Redis [BUG] Redis doesn't check a return code of fsync thus potentially corrupting keys/values and silently returning them.

According to researchers Anthony Rebello, Yuvraj Patel, Ramnatthan Alagappan, Andrea C. Arpaci-Dusseau, and Remzi H. Arpaci-Dusseau of University of Wisconsin - Madison, Redis doesn't check a return code of fsync system call.

They state that under certain conditions it may lead to corrupted keys or values being obliviously returned.

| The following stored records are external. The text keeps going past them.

Relaxed structures: IrCo10Ni3

The amount of Mn in IrCo10Ni3 was varied, by putting it in place of one Ni atom (site 2 of 3) in cells of 42 and 28 atoms. In each cell the atoms and the lattice relaxed.

Mn substituting for Ni (site 2 of 3) in IrCo10Ni3 (P3m1), 11.1% Mn, spin-polarized, relaxed in PBEsol:
{"group": "P31m", "cell": {"a": 4.337, "c": 27.857}, "sites": [["Co", "1a", 0, 0, 0.1048], ["Co", "1a", 0, 0, 0.247], ["Co", "1a", 0, 0, 0.3874], ["Co", "1a", 0, 0, 0.8233], ["Co", "1a", 0, 0, 0.9642], ["Co", "2b", "1/3", "2/3", 0.1049], ["Co", "2b", "1/3", "2/3", 0.247], ["Co", "2b", "1/3", "2/3", 0.3868], ["Co", "2b", "1/3", "2/3", 0.8233], ["Co", "2b", "1/3", "2/3", 0.9642], ["Co", "3c", 0, 0.6646, 0.6116], ["Co", "3c", 0, 0.6665, 0.8942], ["Co", "3c", 0, 0.6667, 0.0351], ["Co", "3c", 0, 0.6672, 0.7535], ["Co", "3c", 0, 0.6673, 0.317], ["Ir", "3c", 0, 0.6652, 0.4635], ["Mn", "1a", 0, 0, 0.5399], ["Ni", "1a", 0, 0, 0.6819], ["Ni", "2b", "1/3", "2/3", 0.5408], ["Ni", "2b", "1/3", "2/3", 0.6827], ["Ni", "3c", 0, 0.6667, 0.1759]]}

Mn substituting for Ni (site 2 of 3) in IrCo10Ni3 (P3m1), 16.7% Mn, spin-polarized, relaxed in PBEsol:
28
Lattice="2.5045 0 0 -1.2523 2.169 0 0 0 55.6012" pbc="T T T"
Co 0 1.446 1.01
Co 1.252 0.723 2.953
Ni 0 1.446 4.933
Co 1.252 0.723 6.913
Co 0 1.446 8.861
Co 1.252 0.723 10.807
Ir 0 1.446 12.978
Mn 1.252 0.723 15.036
Co 0 1.446 16.926
Ni 1.252 0.723 18.918
Co 0 1.446 20.894
Co 1.252 0.723 22.835
Co 0 1.446 24.813
Co 1.252 0.723 26.762
Co 0 1.446 28.738
Co 1.252 0.723 30.681
Ni 0 1.446 32.659
Co 1.252 0.723 34.639
Co 0 1.446 36.589
Co 1.252 0.723 38.547
Ir 0 1.446 40.67
Ni 1.252 0.723 42.853
Co 0 1.446 44.815
Ni 1.252 0.723 46.787
Co 0 1.446 48.766
Co 1.252 0.723 50.711
Co 0 1.446 52.686
Co 1.252 0.723 54.636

Link to the paper: https://www.usenix.org/system/files/atc20-rebello.pdf

Comment From: madolson

Yeah, when fsync fails it usually means you have no idea what has happened underneath on the system. For RDBs, we should be aborting the snapshot and trying again. I'm less sure what we should do about AOFs though, that seems to be the place we are generally ignoring the fsync calls.

Comment From: chemist777

I think we should crash Redis (by default) in case of any fsync failure as it was done in Postgres.

Comment From: itamarhaber

Hello @whateverpal

Thanks for sharing this.

Comment From: oranagra

i'm not sure we want to crash, maybe better set aof_last_write_status and/or lastbgsave_status to C_ERR, which will cause redis to stop accepting write commands. users may still be able to salvage their data.

Comment From: madolson

I agree that we shouldn't crash. In Postgres the authoritative state is on disk, so an fsync means you don't know what happened so you should reload the log. In redis, the state is in memory, so we should be able to continue. I don't know much about aof, we could also consider starting a new file.

Comment From: yossigo

I agree with @oranagra and @madolson, we should treat a failed fsync as a write error leaving the currently opened file in an undetermined state, but it may be recoverable.